Has anyone in your family ever made you feel terrible about how you look? Has a family member ever made it clear that they thought you were so fat that they refused to be in a photograph with you?

You heard, perhaps, reports that President Donald Trump prefers to be photographed with the daughter he considers desirable, Ivanka, but does not like to be in pictures with the daughter he considers overweight, Tiffany. Such things happen in the best, and the worst, of families.

I grew up in a family where my 31 female first cousins and I were routinely compared to each other on the basis of who was cute, who was dumpy, who had good legs, who had high cheekbones and who had the most impressive figure. But even we wouldn’t go so far as to tell anyone to step aside when a camera appeared. We elbowed each other to get into the frame, turned sideways to look as skinny as possible, put our chins up and smiled.

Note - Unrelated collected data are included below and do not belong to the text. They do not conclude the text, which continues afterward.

DFT results

| compound | symmetry | system | functional | remark | result | experimental value |
|---|---|---|---|---|---|---|
| ZrWC | P3m1 | - | MS2 | - | electronic density of states near the Fermi level (within about 0.2 eV) 0.435 states/eV per atom; average Fermi velocity 2.083 10⁵ m/s | - |
| WC-type CrC | - | - | DFT (PBE) | - | cell volume per atom 8 Å³ per atom | - |
| MoVS2Se2 | P-6m2 | -1.2% (0001) biaxial strain | PBE+D3(BJ) | - | net magnetic moment μ 0.1 Bohr magnetons per atom | - |
| NaLiTaNbO6 | R3 | +0.75% biaxial strain in the (0001) plane | vdW-DF-cx | - | m_e* 1.02 mₑ | - |
| B2 AlRu | - | under uniaxial strain of -3% in the [111] direction | DFT (PBEsol) | - | a 2.961 Å; calculated density 8.197 g/cm³; mean nearest-neighbour distance 2.500 Å; shortest Ru–X distance (X in the first shell) 2.500 Å; longest Ru–X distance (X = first-shell neighbor) 2.585 Å; mean lateral strain ε_lat 0.718 % | unstrained AlRu (Pm-3m): a = 2.992 Å (quoted from Fleischer et al.); unstrained AlRu (CsCl type (B2), Pm-3m): density 7.87 g/cm³ (theoretical density) |
| BeCl2 | P-3m1 | +1.6% uniaxial strain along [1-100] | GW (G₀W₀@PBE) | - | calculated band-gap energy 8.0 eV | - |
| Sr2ZrTiO6 | I4/m | - | DFT (PBE) | - | E_form -3.2 eV/atom | - |
| ScBN2 | P-3m1 | - | DFT-LDA | - | electronic density of states near the Fermi level (within about 0.4 eV) 0.278 states/eV per atom | - |
| MnFe2Co3Ni6 | Pmm2 | - | PET-OMat-S (machine-learned potential) | - | cell volume per atom 11 Å³ per atom | - |
| SnGe3S2Se2 | Pm | under uniaxial strain of +1.2% in the [010] direction | rev-vdW-DF2 | - | cell volume per atom 23 Å³ per atom | - |
| In2PAs | P-4m2 | - | PBE+D4 | - | bulk elastic modulus 60 GPa | - |
| fcc Er | - | - | PET-OMat-S (machine-learned potential) | - | bulk elastic modulus 38 GPa | Er (hexagonal, P63/mmc): bulk modulus 44.4 GPa |
| YSc2InN4 | Cm | - | PET-OMAD-S (machine-learned potential) | without LO-TO splitting | highest-frequency Γ mode without LO–TO splitting 645 cm⁻¹ | - |
| NiO | R-3m | - | DFT (PBE) | - | cell volume per atom 9 Å³ per atom | NiO (Fm-3m): volume 9.12 Å³/atom (diffraction) |
| YSc2N3 | P-3m1 | - | r2SCAN meta-GGA | - | m_h* (harmonic average over directions) 0.359 mₑ; Hill-averaged shear modulus G_H 146.8 GPa; Hill-averaged Young's modulus 351.5 GPa; elastic tensor component C11 387.8 GPa; elastic tensor component C12 99.05 GPa | - |
| Sn4GeSTe4 | R3m | +2% (11-20) biaxial strain | DFT (PBE) | - | calculated minimum vertical band gap 0.320 eV | - |
| BiVTe4 | P-6m2 | - | DFT (PBEsol) | - | net magnetic moment μ 0.1 Bohr magnetons per atom | - |
| Zn2MnGe2 | Imm2 | - | RPBE | - | cell volume per atom 19 Å³ per atom | - |
| Ge2HfZrO6 | P4mm | - | r2SCAN meta-GGA | - | E_form -2.5 eV/atom | - |
| α-cristobalite SiO2 | - | - | PBE+D3(BJ) | - | E − E(P3121) 18.67 meV/atom | - |
| In2Ga2P3As | R3m | under uniaxial strain of +1% in the [0001] direction | DFT-LDA | - | E(ε) − E(0) 0.915 meV/atom; applied uniaxial stress (σ > 0 for tension) 1.281 GPa | - |
| NbCu | P-6m2 | - | BLYP | - | lowest ω_opt(Γ) (< 0 if imaginary) 104.9 cm⁻¹ | - |
| Mn3SnN | R-3m | +1% (0001) biaxial strain | DFT (PBE) | - | cell volume per atom 13 Å³ per atom | - |
| CoCu | Cmmm | - | DFT (PBE) | - | calculated density 8.846 g/cm³; mean nearest-neighbour distance 2.438 Å; a 2.636 Å; unit-cell parameter b 4.103 Å; c 4.252 Å; average distance from the Co site to its 14 nearest neighbors 2.632 Å | - |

Computed values

CrK2O3 [Cmcm, #63] was studied in r²SCAN, where its energy above competing phases equals 59 meV/atom. Within r²SCAN, V2ReO6 [P42/mnm] is found to have an energy above competing phases of 15 meV/atom and a states at Fermi level of 0.34 per eV per atom.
Simulation summary

Crystal & Space group & Theory & Calculated band gap [eV] \\
\hline
tetragonal U$_{2}$GeN$_{2}$ & I4/mmm & PBE & 0.00 \\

Formula	Space group	System	Theory	Onset of strong absorption (10 per μm) [eV]	Reflectance at 589 nm [%]	Refractive index at 589 nm	Extinction coefficient at 589 nm	Refractive index at 193 nm	Extinction coefficient at 193 nm	experiment
Rb2KNb3O9	P3m1	-	r2SCAN	3.828	16.31	2.355	0.000	1.011	0.705	-
alpha-CO	P213	-3.6% uniaxial strain along [001], other dimensions held	rev-vdW-DF2	5.734	3.532	1.463	0.000	1.620	0.322	CO (P213): refractive index 1.3 (film, at 632.8 nm, 20 K, laser interferometry)
CaH2	P42/mnm, no. 136	-	r2SCAN	4.315	9.014	1.858	0.000	1.827	0.493	-
alpha-SnSe	-	-	r²SCAN+rVV10	1.563	47.64	4.826	1.710	0.972	2.259	refractive index 3.8 (at 589 nm)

True, when the pictures were developed weeks later, invidious comparisons were made: “Who told Bea she could get away with capris?” “Is Josie pregnant? She looks pregnant,” and the inevitable “She has such a pretty face — too bad about her weight.”

Family members disrespecting one another’s looks has always been a staple of kitchen conversations. Only recently has it been recognized as body-shaming and recognized as the cause of lasting emotional and physical harm.

It happens to boys and men, too. Boys can be ridiculed for being too skinny as well as too heavy, for not taking up enough room in the world instead of taking too much. Yet women’s bodies remain more objectified in our culture and are a more common topic of public discussion.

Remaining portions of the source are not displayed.